Instead of wrapping my hair with a heavy, frizz-promoting towel, I
now only ever use these Microfiber Hair Turbans from Aquis. They’re
beloved within the beauty industry and promote faster drying time,
more shine, longer-lasting color, and less breakage. Plus, they’re
lightweight and won’t break your neck.
Folks,
silk pillowcases are a game-changer, and I notice a significant
difference with the breakage around my hairline if I’m without one
(i.e. when I’m traveling or sleeping at a friend’s or S.O.’s.) I
recommend getting a few of these for a multitude of reasons: They
do wonders for keeping hair smooth, and they prolong your style so
you don’t have to wash as often.
In
the same vein, I swear by these big fluffy silk scrunchies. I pull
my hair into a ponytail at the very tip-top of my head before
tucking my ends through into a big floppy bun. I might look like
Michelle Tanner, but I have less breakage and more shine than I did
before starting the ritual.
Aside from shampoo, conditioner, masks, and my beloved air-dry
spray (shown above from IGK), the only products I ever use in my
hair are heat protecting and detangling leave-in conditioners,
serums, and clear oils.
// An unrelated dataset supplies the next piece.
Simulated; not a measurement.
{"formula": "TiNb8", "space_group": "I4/mmm", "property": "relaxed structure and formation energy", "method": {"name": "r²SCAN", "program": "dft", "known_error": "On alloys and other crystals with few anions or none in our tests, it missed measured formation enthalpies by 0.05 eV per atom and volumes by 1.5% on average. Its competing phases and elements may have used any of our builds. Put on one zero, their energies agreed within 0.13 meV per atom in nine of ten, but about one magnetic run in fifty ended in another state."}, "notes": ["A learned potential took the relaxation's first steps, and DFT finished it. No distortion of lower symmetry was looked for, except any that an order of spins or orbitals brings, so the crystal may be unstable against one.", "The hull is built from a list of measured and predicted phases of these elements, in the same method. Most of those were relaxed by a learned potential and then loosely by DFT, which in a few left the potential's cell as it was.", "In our tests the cohesive energies of 22 transition metals missed by 0.4 eV per atom on average, and a compound carries its elements' errors in proportion.", "The states at the Fermi level are averaged over about 0.1 eV.", "A label such as Nb1 counts that element's sites, in the structure's order.", "The formation energy is relative to ω-Ti (lower in r²SCAN than its usual form) and bcc Nb.", "Our list of phases has no other structure of this formula, so none was compared."], "values": {"formation_energy_eV_per_atom": 0.017, "energy_above_hull_meV_per_atom": 17, "cohesive_energy_eV_per_atom": 6.22, "band_gap_eV": 0.0, "states_at_fermi_level_per_eV_per_atom": 1.52, "unenhanced_sommerfeld_coefficient_mJ_per_K2_per_mol_of_atoms": 3.58, "density_g_per_cm3": 8.15, "volume_Å3_per_atom": 17.91, "magnetic_order": "none", "dimensions_of_bonding": 3, "is_polar": false, "nearest_neighbours_Å": {"Nb–Nb": 2.84, "Ti–Nb": 2.86}, "neighbours": {"Ti": "12 Nb (8 at 2.86 and 4 at 3.27 Å) and 2 Ti at 3.30 Å", "Nb1": "12 Nb (6 at 2.84 and 6 at 3.29 to 3.31 Å) and 2 Ti at 2.86 Å", "Nb2": "13 Nb (8 at 2.84 to 2.88 and 5 at 3.29 to 3.35 Å) and 1 Ti at 3.27 Å"}, "lowest_mixture_of_other_formulas": [{"formula": "Nb", "share_of_atoms": 0.889}, {"formula": "Ti", "share_of_atoms": 0.111}], "energy_above_that_mixture_meV_per_atom": 17}, "structure": {"cell": {"a": 9.889, "c": 3.297}, "sites": [["Ti", "2a", 0, 0, 0], ["Nb", "8h", 0.3325, 0.3325, 0], ["Nb", "8i", 0.3308, 0, 0]], "relaxed_in": "r²SCAN", "before_relaxation": {"source": "a calculated one from the Alexandria database", "space_group": "I4/mmm", "cell": {"a": 9.92, "c": 3.303}, "sites": [["Ti", "2a", 0, 0, 0], ["Nb", "8h", 0.3327, 0.3327, 0], ["Nb", "8i", 0.3313, 0, 0]]}}, "notes_on_the_results": {"notes": ["The relaxed crystal is itself among the listed phases, one from Alexandria.", "No lower state came from starting with parallel or opposed spins."]}, "run_times": {"relaxation_and_ground_state": ["The learned potential PET-MAD, first guess at the structure, which DFT may not use (9 atoms): 10 s on 4 vCPUs (AMD EPYC).", "r²SCAN single point, 13 runs: from 7 s (9 atoms, 192 k-points, light settings) to 34 s (9 atoms, 192 k-points, spin-polarised, light settings) on 4 vCPUs (AMD EPYC), summing to 3.8 min.", "r²SCAN single point, 3 runs (18 atoms, spin-polarised): from 17 s (96 k-points, light settings) to 39 s (324 k-points) on 16 vCPUs (AMD EPYC), summing to 74 s.", "r²SCAN relaxation (9 atoms, 375 k-points, 5 steps): 7 s on 16 vCPUs (AMD EPYC).", "r²SCAN single point with band energies (9 atoms, 375 k-points, bands at 134 k-points): 7 s on 16 vCPUs (AMD EPYC).", "Together these used 39 vCPU-minutes."]}}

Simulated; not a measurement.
{"formula": "Fe3Pt", "space_group": "Cmcm", "property": "magnetocrystalline anisotropy and orbital moments", "method": {"name": "r²SCAN with spin–orbit coupling, by second variation with a local stand-in for r²SCAN's exchange–correlation kernel in the spins' response", "program": "dft", "known_error": "On 20 ferromagnetic metals in our tests, given their measured structures and orders, it had the measured easy direction for 15 and the anisotropy constant within a factor of two for 10, but another order can reverse its sign."}, "notes": ["Orbital moments are means over a site's atoms, within atomic spheres, in second variation, and positive where parallel to the atom's spin.", "The anisotropy field is 2K/M, the magnetic hardness is √(K/μ₀M²), and the bound on the energy product is for a coercivity as large as that field.", "With so heavy an element, second variation can be a third off a self-consistent result.", "The finest k-mesh has 11,664 points, with 68 empty bands and a smearing of 0.1 eV.", "The anisotropy is for 0 K, and includes the dipolar energy. We haven't tested the orbital moments against measurements.", "An element's sites are numbered as they come in the structure.", "The remaining notes are on the crystal's structure and ground state.", "r²SCAN puts the magnetic metals Cr, Fe and Co too low in energy beside many of their compounds, so one that has been made can seem unstable, most of all where that element is among its competing phases.", "r²SCAN can give a metal moments that are too large, or that the real one lacks, and can choose the wrong order."], "caution": "The crystal's structure or ground state is in some doubt; see the notes after the results.", "values": {"anisotropy_constant_MJ_per_m3": 0.69, "anisotropy_energy_meV_per_magnetic_atom": 0.075, "easy_axis": "b", "hard_axis": "a", "direction_is_clear_of_the_k_point_error": true, "anisotropy_field_T": 0.85, "magnetic_hardness_parameter": 0.45, "bound_on_the_energy_product_kJ_per_m3": 814, "spin_magnetisation_T": 2.06, "orbital_moments_μB": {"spins along b": {"Fe1": 0.055, "Fe2": 0.062, "Pt": 0.107}, "spins along c": {"Fe1": 0.04, "Fe2": 0.06, "Pt": 0.102}}}, "measured": ["Measured on Fe3Pt (Cu3Au type, Pm-3m): saturation moment per atom 2.24 μB (0 K, ordered state).", "Measured on Fe3Pt (Cu3Au (L1_2) type, ordered, Pm-3m): saturation moment per atom 2.2 μB (extrapolated to 0 K, magnetization)."], "structure": {"cell": {"a": 8.234, "b": 6.097, "c": 4.149}, "sites": [["Fe", "4c", 0, 0.1158, 0.25], ["Fe", "8g", 0.2436, 0.3813, 0.25], ["Pt", "4c", 0, 0.651, 0.25]], "relaxed_in": "r²SCAN", "starting_structure": "a calculated one from the Alexandria database"}, "ground_state": {"method": "r²SCAN", "program": "dft", "energy_above_hull_meV_per_atom": 41, "magnetic_order": "ferromagnetic"}, "notes_on_the_results": {"notes": ["Spin–orbit coupling is added to the collinear state by second variation. In r²SCAN the spin moments within atomic spheres are Fe1 3.00, Fe2 3.03, Pt 0.51 μB. The magnetic atoms are taken to be those of Fe1 and Fe2.", "The easiest direction is b. Spins along c cost 0.075 meV per magnetic atom more, and along a, the hardest, 0.244. The barrier between the first two is K = 0.69 MJ/m³, to within about 0.17 from the k-points and their smearing.", "In meV per magnetic atom, the energy along c less that along b is made of +0.085 from spin–orbit coupling in second variation and −0.010 from the dipolar fields of every atom's moment (without a sample's shape). Half the change in each element's spin–orbit energy is Fe +0.137, Pt −0.058. That splits what two elements cause together equally between them, and would add up to the first part if second order were exact.", "The remaining notes are on the crystal's structure and ground state.", "The crystal lies 41 meV per atom above another structure of this formula, one from Alexandria in space group Pm-3n."]}, "run_times": {"this_property": ["r²SCAN single point with force-theorem magnetic anisotropy, 3 runs (8 atoms, 432 k-points, spin-polarised): from 42 s to 7.5 min (11,664-point k-mesh for the non-self-consistent bands) on 16 vCPUs (Intel Xeon), summing to 11 min.", "pymatgen, Ewald sums of magnetic dipoles: 1 s on 4 vCPUs (AMD EPYC).", "Together these used 3.0 vCPU-hours."]}}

After I unwrap my hair from the turban,
I’ll smooth a nickel-size amount of hair oil (always clear if
you’re blonde!) into the entire length of my hair, and then I’ll
spritz through with my leave-in. If I feel like my hair needs even
more TLC, I might use another specialized serum or cream, but it’s
just as needed, and again, just depending on what my hair is
feeling and looking like. My favorites are below!
I’ve
used this lightweight clear oil from Verb for YEARS. I’m obsessed,
and it’s one of the first products I always recommend to anyone who
has hair but especially for blondes.